▸ Task to complete
Return the run of lines below that opens with the line containing "Sb7AlN4P4 (P3m1); HSE12s" and closes with the line containing "transport, HSE06) [%]", keeping each one exact.

━━━━━ Entries shown ━━━━━

CoNiSi (Pnma), under 5 GPa pressure; MACE-MPA-0 (machine-learned potential); volume: 10.4 Å³/atom
BaGdS2 (R-3m), (0001) in-plane biaxial strain of -1.2%; r2SCAN; density of states within about 0.2 eV of the Fermi level: 0.382 states/eV per atom; mean Fermi velocity: 6.001 10⁵ m/s; spin polarisation near the Fermi level: -8.27 %; largest spin moment on one atom: 6.801 μB
xenon (Fm-3m), under 4 GPa pressure; PET-OMat-S+D3(BJ) (machine-learned potential); volume: 40.5 Å³/atom
Sn2TiS2Se4 (P3m1); MACE-MPA-0 (machine-learned potential) (remark: doubtful: it includes the strain energy of another functional's geometry); formation energy: -0.57 eV/atom
La3CuZrS7 (P63), +2.4% biaxial strain in the (10-10) plane, other dimensions held; HSE06; mean electron effective mass: 0.77 m_e
Ni5FeCo4 (P4/mmm), on the lattice of Mn5FeCo4; rVV10; density of states within about 0.2 eV of the Fermi level: 1.717 states/eV per atom; spin polarisation near the Fermi level: -77.66 %; largest spin moment on one atom: 2.719 μB
Fe4RhPd3 (P4/mmm); PET-OMat-S (machine-learned potential); shear modulus (Hill average): 70.43 GPa; Young's modulus (Hill average): 181.3 GPa; elastic constant C11: 251.2 GPa; elastic constant C12: 32.58 GPa; elastic constant C13: 124.9 GPa; elastic constant C33: 228.3 GPa
Ag6SO6 (R-3); EV93 (remark: doubtful: the gap is so narrow that the bands may be inverted); mean electron effective mass: 1.03 m_e
Sr2AlNbO6 (Fm-3m), +0.75% biaxial strain in the (111) plane; HSE06+BSE; binding energy of the lowest direct exciton: 0.716 eV; refractive index at 589 nm with excitons: 2.187
CsRbK2Sr4Bi4 (I4mm), -0.8% biaxial strain in the (001) plane; r2SCAN; strain normal to the (001) plane: 0.713 %
TiRhCuSn (F-43m); PBEsol (remark: doubtful: the gap is so narrow that the bands may be crossed or inverted); calculated smallest direct gap: 1.006 eV
CrAl (Fd-3m), +3% biaxial strain in the (110) plane; PBEsol; calculated smallest direct gap: 0.508 eV
InPb2 (I4/mmm); r2SCAN; lowest optical phonon at the zone centre (negative if imaginary): 11.74 cm⁻¹
SnS2 (P21/c), -1% biaxial strain in the (100) plane; HSE06+D3; calculated smallest direct gap: 3.058 eV; energy relative to the unstrained cell: 0.749 meV/atom; mean in-plane stress, positive in tension: -0.344 GPa; vs lab value: unstrained SnS2 (P-3m1): smallest direct gap = 2.88 eV (optical measurement)
PtPd3Ni4 (I4/mmm), +3% biaxial strain in the (001) plane; PBEsol; calculated band gap: 0.00 eV
MgZrCd (P4/nmm); PBEsol; volume: 21.1 Å³/atom
Mg2Hg4Se5S (P1); HSE06; calculated smallest direct gap: 0.899 eV; hole mass (harmonic mean over directions): 0.233 m_e
GeH3BCl5NSi (P21/m); rVV10; calculated band gap: 4.74 eV
C4Se6 (P21/c); rVV10 (remark: doubtful); mean electron effective mass: 1.36 m_e
Ir2RhS8 (P-1); PET-OMAD-S (machine-learned potential); volume: 16.1 Å³/atom
Pt5Ni (P4/mmm), ferromagnetic order; HSE06 (remark: doubtful); net magnetic moment: 0.58 μB/atom
Ba2UNiO6 (Fm-3m); r2SCAN; volume: 14.5 Å³/atom
Hf4Se2TeS5 (Cm); r2SCAN+rVV10; bulk modulus: 33 GPa
SrPb2Se3 (Immm); OFR2; formation energy: -1.16 eV/atom
Cd4ZnS5 (I-4m2), (001) in-plane biaxial strain of -1.6%; PBEsol; median energy of the optical transitions: 5.656 eV; energy relative to the unstrained cell: 2.395 meV/atom; mean in-plane stress, positive in tension: -0.921 GPa
Sr4Ca4Mg3Ag (P1), under 2 GPa pressure; r2SCAN (remark: doubtful: the cells may differ in a second way, such as a distortion that only some of them made, so their differences needn't come from the stated change); volume: 35.1 Å³/atom
AuVF6 (R-3), uniaxial [0001] strain of +3%; HSE06; calculated smallest direct gap: 2.031 eV; energy relative to the unstrained cell: 0.093 meV/atom; uniaxial stress, positive in tension: 0.197 GPa
lutetium tantalate (Cmc21); optPBE-vdW; volume: 13.4 Å³/atom; vs lab value: LuTaO4 (P2/c): volume = 11.92 Å³/atom (diffraction)
RbK2P (P4/mmm), P4/mmm-type order, 67% pairs of dissimilar atoms; SevenNet-l3i5 (machine-learned potential); shear modulus (Hill average): 6.58 GPa; Young's modulus (Hill average): 16.86 GPa; highest zone-centre vibration of the computed cell: 162.1 cm⁻¹; energy relative to the Fm-3m order: 163.7 meV/atom; Poisson's ratio (Hill average): 0.281; longitudinal speed of sound in a polycrystal: 3.152 km/s
Ag2ZnSnSeTe3 (Cm); N12-SX; calculated band gap: 0.30 eV
calcium tetraborate (Cmcm), (001) in-plane biaxial strain of +2.4%; r2SCAN; volume: 8.6 Å³/atom
Sb7AlN4P4 (P3m1); HSE12s (remark: doubtful: the gap is so narrow that the bands may be crossed or inverted); calculated smallest direct gap: 0.367 eV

Computed values

Compound	Symmetry	Case	Theory	Mean ratio of phonon linewidth to phonon frequency at 600 K from the Boltzmann equation with HSE06 force constants [%]	Proportion of lattice thermal conductivity due to interband phonon tunnelling at 600 K (Boltzmann transport, HSE06) [%]
AlVO3	R3c	temperature: 600	Boltzmann equation in the hybrid HSE06	2.86	12.47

First-principles data

We ran LDA on Rb₂GeBr₃Cl₂I [Cm, monoclinic] (Cm ordering, 50% unlike pairs) (remark: doubtful: it includes the strain energy of another functional's geometry) and found that its relative energy vs. the Cm ordering with 60% heteroatomic pairs is 2.127 meV/atom.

Computed values

amorphous Si₃N₄ with 4.3 NH₂ and 4.3 NH per 100 Å² of surface, reaction N-H* + HfCp(OMe)3 → N-Hf(C5H5)(OMe)2* + MeOH (HfCp(OMe)3 = (cyclopentadienyl)trimethoxohafnium) at a full inhibitor layer of acetic acid (bound by AcOH + NH2* → C2H3O2* + NH3; 4.3 per nm²), less one molecule per cell,, 1.16 nm² supercell, gas pressure 10 Pa by transition-state theory on HSE06-D3(BJ)//r2SCAN+rVV10 (remark: not checked against measurements; its edge-sharing tetrahedra may be unusually reactive; one patch of a glass that a learned potential made; the slab has a lower form; with estimated vibrations) -> Arrhenius activation energy of the reaction from the adsorbed state (250 °C) 0.96 eV, log10 of the rate constant of the reaction from the adsorbed state in s⁻¹ (250 °C) -1.3, log10 of the reverse rate constant in s⁻¹ (250 °C) 10.7, log10 of the reaction probability per collision (250 °C) -11.0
Simulation summary

- Y2MnRe3Al4C2 in Fmmm: r²SCAN+rVV10 V/N 15.6 Å^3/atom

Calculated properties

Calculations on Sn substituting for Cu at the (211) twin boundary in θ-CuAl2 (substituting for Cu 0.7 Å from the boundary plane, one solute atom per 0.74 nm²) with r2SCAN (remark: not checked against measurements; a lower, rearranged form isn't counted) yield a solute segregation energy, referenced to a substitutional site in bulk CuAl2 (negative values favour segregation) of -0.38 eV.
Computed values

HSE06 hybrid DFT predicts that Pb6Cd4Se4TeS5 [Pm] (-4.5% uniaxial strain along [100]) has a longest distance from Cd to its first shell of neighbours of 3.331 Å.
r2SCAN meta-GGA gives Sc<sub>2</sub>MnRu<sub>3</sub> [P-3m1] a formation energy of -0.38 eV per atom.
WC+SOC predicts that CaCuSb [P6<sub>3</sub>/mmc] has a density of states within about 0.2 eV of the Fermi level of 0.194 states/eV per atom.
PBEsol+DMFT predicts that NbSn<sub>3</sub>S<sub>2</sub>Se<sub>6</sub> [P3m1] has a largest lasting moment of a d shell in the paramagnet of 0.338 μB, a largest instantaneous moment of a d shell of 1.720 μB and a mass enhancement of the quasiparticles of 1.247.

━━━━━

▸ Expected output
Sb7AlN4P4 (P3m1); HSE12s (remark: doubtful: the gap is so narrow that the bands may be crossed or inverted); calculated smallest direct gap: 0.367 eV

Computed values

Compound	Symmetry	Case	Theory	Mean ratio of phonon linewidth to phonon frequency at 600 K from the Boltzmann equation with HSE06 force constants [%]	Proportion of lattice thermal conductivity due to interband phonon tunnelling at 600 K (Boltzmann transport, HSE06) [%]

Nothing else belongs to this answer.